The 3 Worlds of Gulliver
This pleasant but dated little 1960 family movie arrives on DVD as part of Columbia TriStar's "Ray Harryhausen Signature Collection." However, unlike Jason and the Argonauts, First Men in the Moon, the Sinbad sagas, or monsterfests such as Mysterious Island, there's not much here to thrill the average Harryhausen fan. Other than a quick battle with a giant alligator and a dino-sized squirrel that's more mirthful than menacing, The 3 Worlds of Gulliver doesn't depend on Harryhausen's famed stop-motion monsters to menace our hero. Instead, it uses basic matte and forced-perspective cinematic effects to make seafarer Dr. Lemuel Gulliver (7th Voyage's Sinbad, Kerwin Mathews) a skyscraper-tall behemoth on the isle of Lilliput and a doll-sized castaway "witch" in the court of Brobdingnag.
The script is litle more than a hanger for the "giant/tiny" effects scenes, but the story moves briskly (even a pair of treacly song-breaks don't get much in the way), and it should particularly appeal to the under-10 set who haven't yet become jaundiced to anything pre-dating modern CGI gloss. Mathews is plenty wholeseome and likable in a role first offered to Danny Kaye and (no kidding) Jack Lemmon. And Gulliver's fiancée (June Thorburn) is perfunctory but not too much of a drip. Look for Peter Bull, Dr. Strangelove's Russian ambassador, in a small role.
Of course the script is only loosely based on the first half of Jonathan Swift's ribald 1726 novel, Gulliver's Travels. While the book remains one of the hardest-biting social satires ever to draw blood from the pompous and the political, few of those teeth remain in this truncated adaptation. Nonetheless, the Lilliputian social order and its Emperor's single-minded war against a neighboring island fought over an absurdly trivial matter inflated to genocidal levels by unbending ideological fervor will probably always be recognizable allegorical targets. Visually, Harryhausen's tall/small effects are well done, though a viewer accustomed to any more recent breakthroughs will spot the seams showing and hear the floorboards creaking. For a good number of fans, Bernard Herrmann's fine score is the chief appeal here.
* * *
This DVD edition has been "digitally mastered in high definition" and the color and detail are very good. However, it came from a source print marred by frequent jolts of dirt and blemishes, a built-in distraction created by the sofa lint commonly sandwiched into c.1960 image-compositing. 3 Worlds appears here in a non-anamorphic, pan-and-scan 1.33:1 full-screen image, altering the original theatrical 1.66:1 ratio and rudely eliminating some of the original image area. Although the box alerts us that the film has been "modified to fit your screen," the full-frame image is touted on the label as a Special Feature, thus adding insult to injury. The audio is good in DD 2.0 monaural, but Hermann's score comes across rather thin.

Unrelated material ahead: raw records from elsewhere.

DFT results

According to GGA-PBEsol, orthorhombic barium plumbate has a bulk elastic modulus of 113 GPa.

At the r²SCAN level, MoNb in Cmmm shows an electronic DOS in a window of about ±0.4 eV centered on the Fermi energy of 0.659 states/eV per atom.

At the r²SCAN level, Ga6P3Sb2As (100) in C2 (6.1 Å thick film) shows a conduction band minimum below the vacuum level of 4.67 eV.

At the GGA-PBEsol level, V_Mg⁰ in Mg2NaKAs2 in P4mm (simulation box of 24 atoms) shows a calculated largest eigenvalue gap in the neighborhood of the Fermi level of 0.870 eV and a calculated highest occupied to lowest unoccupied eigenvalue gap of 0.000 eV.

According to GGA-PBE, ScBiSb2Se2Te4 in Pm (remark: doubtful) has a hole effective mass m_h* harmonically averaged over directions of 0.406 m0.

At the GGA-PBE level, N_O (next to 2 Sn) in SnTi2Ba3O9 in Cmm2 (11.1% N doping) shows a total magnetic moment per cell of 1 Bohr magnetons and a largest on-site spin moment of 0.614 Bohr magnetons.

According to r²SCAN, TiHfW2O8 in Pmmm has a crystal density of 8.772 g/cm3, a mean NN distance of 1.989 Å, an a-axis lattice constant of 2.950 Å, a b of 6.794 Å, a c of 6.819 Å and an average distance from Ti to its 6 nearest neighbors of 1.982 Å.

According to GGA-PBEsol, MoW2SiGe5 in C2 has a formation energy of -0.08 eV atom⁻¹.

At the GGA-PBE level, SnGeSi4O12 in C2 shows an electron effective mass m* of 0.63 m0.

At the r²SCAN level, V_Y⁰ in sodium yttrium sulfide in R-3m (simulation box of 28 atoms) shows a total magnetic moment per cell of 3.001 Bohr magnetons and a largest on-site spin moment of 0.268 Bohr magnetons.

According to HSE06@PBE, Cd5MgS3Se3 in Pm has a calculated largest eigenvalue gap in the neighborhood of the Fermi level of 1.880 eV and a calculated highest occupied to lowest unoccupied eigenvalue gap of 1.880 eV.

At the GGA-PBE level, Hf_Zr in PZT 50/50 in Pmm2 (site fraction 1/4) shows an a-axis lattice constant of 4.030 Å, a b of 7.975 Å, a c of 4.456 Å, an average distance from the impurity site to the 5 nearest atoms of 2.058 Å and a ΔV/V (per-atom volumes) of -0.682 %.

According to PET-OMAD-S+D3(BJ) (machine-learned potential), Sn4SSe7 in Pm has a volume per atom of 23.1 Å3/atom.

At the GGA-PBEsol level, W3MoCr4N8 in P-3m1 (remark: doubtful) shows a formation energy of -0.58 eV atom⁻¹.

According to DFT-LDA, SnHfO4 (100) in Cmmm (10.2 Å thick film) has a calculated direct gap E_g,dir of 1.172 eV.

At the WC level, V_Nb⁰ in anti-NiAs-type niobium mononitride (simulation box of 36 atoms) shows an electronic DOS in a window of about ±0.4 eV centered on the Fermi energy of 0.265 states/eV per atom.

According to GGA-PBE, In_Pd in NiPd in R-3m (6.25% In doping) has an electronic DOS in a window of about ±0.4 eV centered on the Fermi energy of 1.384 states/eV per atom, a spin polarization ratio near the Fermi energy of -59.31 % and a largest on-site spin moment of 0.818 Bohr magnetons.

According to EAM (force field), the (0001) surface of hcp Ru in P63/mmc (4.2 Å film) has a γ_surf of 3.03 J/m^2.

At the r²SCAN level, V_Ag⁰ in In4CuAg in I422 (simulation box of 24 atoms) shows an avg. 1NN radial relaxation around the defect (+ outward, − inward) of -0.112 Å and a maximum atomic displacement in the host lattice of 0.146 Å.

Experiment gives undoped MoO3 (orthorhombic alpha-MoO3, Pnma) a band gap of 3.2 eV. According to HSE, V_Mo⁰ (site 1 of 2) in beta′-molybdenum(VI) oxide in P21/c (simulation box of 32 atoms) has a calculated largest eigenvalue gap in the neighborhood of the Fermi level of 1.913 eV and a calculated highest occupied to lowest unoccupied eigenvalue gap of 1.913 eV.

According to GGA-PBEsol, Ga3PAs2 (11-20) in P3m1 (3.9 Å thick film) has a calculated band gap of 1.59 eV.

Experiment gives bulk BAs (zinc blende, F-43m) a smallest direct gap of 4.12 eV (300 K, spectroscopic ellipsometry). At the DFT-LDA level, cubic boron arsenide (110) (15.2 Å thick film) shows a calculated direct gap E_g,dir of 1.327 eV.

At the rev-vdW-DF2 level, a free-standing 2D crystal of In2ClBr in Amm2 (1 monolayer) shows an electron effective mass m* of 0.34 m0.

At the DFT-LDA level, V_Te⁰ (site 1 of 4) in antimony(III) telluride in Immm (Te-rich case, periodic cell with 30 atoms) (remark: doubtful: it includes the strain energy of another functional's geometry) shows an E_f of 1.12 eV.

The chief extra, already familiar to fans of previous discs in this series, is "The Ray Harryhausen Chronicles." This terrific hour-long 1997 documentary by Richard Shickel, narrated by Leonard Nimoy, features Harryhausen himself along with lifelong pal Ray Bradbury, George Lucas, and others in a tribute devoted to the master's life, work, inspirations, and ongoing influence.
Also here are "This is Dynamation" (a short made to promote the special-effects process and The 7th Voyage of Sinbad) and a nifty five-minute short on the making of 3 Worlds of Gulliver. Closing out the list are the usual talent files, the theatrical trailer, and trailers for The Golden Voyage of Sinbad, Sinbad and the Eye of the Tiger, and The 7th Voyage of Sinbad. The keep-case holds a production notes slip-sheet.